There are two ways to set up environment variables for Harvester service:

Traditional sysconfig file 

The sysconfig file for Harvester is a script which sets environment variables via linux export commands. When Harvester service starts, the sysconfig file will be executed first before launching Harvester processes so that the Harvester processes can inherit the very environment variables.

Several parameters may need to be adjusted in the setup sysconfig file (etc/sysconfig/panda_harvester).

The following parameters need to be set correctly in etc/sysconfig/panda_harvester .

Name	Description	Example
`VIRTUAL_ENV`	The virtual environment of python to run Harvester	`export VIRTUAL_ENV=/opt/harvester`
`PANDA_HOME`	Config files must be under $PANDA_HOME/etc	`export PANDA_HOME=${VIRTUAL_ENV}`
`PYTHONPATH`	Must contain the pandacommon package and site-packages where the pandaharvester package is available	`export PYTHONPATH=$VIRTUAL_ENV/lib/python3.11/site-packages/pandacommon:${VIRTUAL_ENV}/lib/python3.11/site-packages`

EnvironmentFile of systemd service 

If one runs harvester with systemd service, one should set the environment variables with EnvironmentFile of systemd (instead of traditional sysconfig file).

The EnvironmentFile defines the environment variables as the sysconfig file does. However, the EnvironmentFile is NOT a script to be executed, and its syntax to set variables is <variable_name>=<value> (without “export” command!)

See here for more details about EnvironmentFile of systemd.

When installing Harvester with pip (under the python virtual environment with meant to run Harvester), a pre-configured EnvironmentFile is generated automatically at ${VIRTUAL_ENV}/etc/sysconfig/panda_harvester_env.systemd.rpmnew. One can copy the pre-configured EnvironmentFile and edit the new file if necessary.

See setting up Harvester systemd service for the details steps.

Configure main Harvester configuration 

The main Harvester configuration (or just Harvester configuration) is where to configure Harvester software itself. It contains configurations of Harvester ID, of backend database (DB), of each agent of harvester, etc.

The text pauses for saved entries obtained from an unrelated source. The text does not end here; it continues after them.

Relaxed surfaces of Ca9Ge2S8 (P21/m)

Miller indices refer to the conventional cell with roughly a = 5.8 Å, b = 5.8 Å, c = 53.8 Å, beta = 90.0°. A slab's termination, or an adsorbate's site, needn't be the most stable one. Unless it was free, the lattice is the bulk crystal's, which may come from another functional.

A (001) slab (36 Ca, 8 Ge and 32 S atoms), relaxed in r2SCAN:
76
Lattice="5.7355 0 0 0 5.7404 0 0 0 66.4258" pbc="T T F"
Ge 0.428 4.305 7.64
Ca 1.363 1.435 7.817
Ge 4.03 3 7.854
Ge 4.03 5.61 7.854
Ge 4.873 4.305 9.869
Ca 2.013 4.305 10.401
S 1.766 1.435 10.593
Ca 4.635 1.435 10.553
Ca 1.853 1.435 13.344
S 1.908 4.305 13.301
Ca 4.775 4.305 13.347
S 4.72 1.435 13.355
S 1.873 1.435 16.182
Ca 4.741 1.435 16.189
Ca 1.889 4.305 16.165
S 4.757 4.305 16.155
Ca 1.879 1.435 19.019
S 4.747 1.435 19.014
S 1.884 4.305 19.005
Ca 4.751 4.305 19.016
S 4.75 4.305 21.849
S 1.881 1.435 21.852
Ca 4.749 1.435 21.858
Ca 1.882 4.305 21.854
Ca 1.882 1.435 24.695
S 4.75 1.435 24.692
S 1.882 4.305 24.691
Ca 4.75 4.305 24.695
S 1.883 1.435 27.532
Ca 4.75 1.435 27.534
Ca 1.883 4.305 27.534
S 4.751 4.305 27.532
Ca 1.883 1.435 30.374
S 4.751 1.435 30.373
S 1.883 4.305 30.372
Ca 4.751 4.305 30.373
S 1.884 1.435 33.213
Ca 4.752 1.435 33.213
Ca 1.884 4.305 33.213
S 4.752 4.305 33.213
Ca 1.885 1.435 36.052
S 4.752 1.435 36.053
S 1.885 4.305 36.053
Ca 4.752 4.305 36.052
S 1.885 1.435 38.894
Ca 4.753 1.435 38.892
Ca 1.885 4.305 38.891
S 4.753 4.305 38.894
Ca 1.886 1.435 41.731
S 4.753 1.435 41.735
S 1.886 4.305 41.734
Ca 4.754 4.305 41.73
S 1.886 1.435 44.577
Ca 4.753 1.435 44.572
Ca 1.887 4.305 44.568
S 4.755 4.305 44.573
Ca 1.884 1.435 47.41
S 4.752 1.435 47.421
S 1.889 4.305 47.412
Ca 4.757 4.305 47.407
Ca 1.895 4.305 50.237
S 4.763 4.305 50.244
S 1.879 1.435 50.27
Ca 4.747 1.435 50.261
Ca 1.86 1.435 53.079
S 4.728 1.435 53.124
S 1.916 4.305 53.071
Ca 4.783 4.305 53.082
S 4.869 4.305 55.833
Ca 2 4.305 55.872
Ca 4.622 1.435 56.025
Ge 1.763 1.435 56.557
Ge 2.605 0.13 58.572
Ge 2.605 2.74 58.572
Ca 5.272 4.305 58.609
Ge 0.472 1.435 58.786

Sources of Harvester configuration 

The Harvester configuration can come from several places:

Local configuration file: A configuration file on the Harvester instance, written in the format of python configparser. Its filename must be panda_harvester.cfg. Its default location is under ${VIRTUAL_ENV}/etc/panda/ or ${PANDA_HOME}/etc/panda/. This is the common use case of Harvester running on bare metal or VM instance.
Remote configuration file: A configuration file on a remote server accessible via the http/https URL given by the environment variable HARVESTER_INSTANCE_CONFIG_URL. Harvester will load the remote configuration file before starting its agents. See for more details here.
Local configmap (configuration map in JSON): A configuration file on the Harvester instance, written in JSON format. Its filename must be panda_harvester_configmap.json. Its default location is under ${VIRTUAL_ENV}/etc/configmap/ or ${PANDA_HOME}/etc/configmap/. The local configmap has the same way to set parameters as the local configuration file, while written in JSON format. If both local configmap and local configuration files exist on the instance, the values in the local configmap prevail. The local configmap is often used in Kubernetes (K8s) containers, where the local configmap of harvester is shared via K8s ConfigMaps to the pods.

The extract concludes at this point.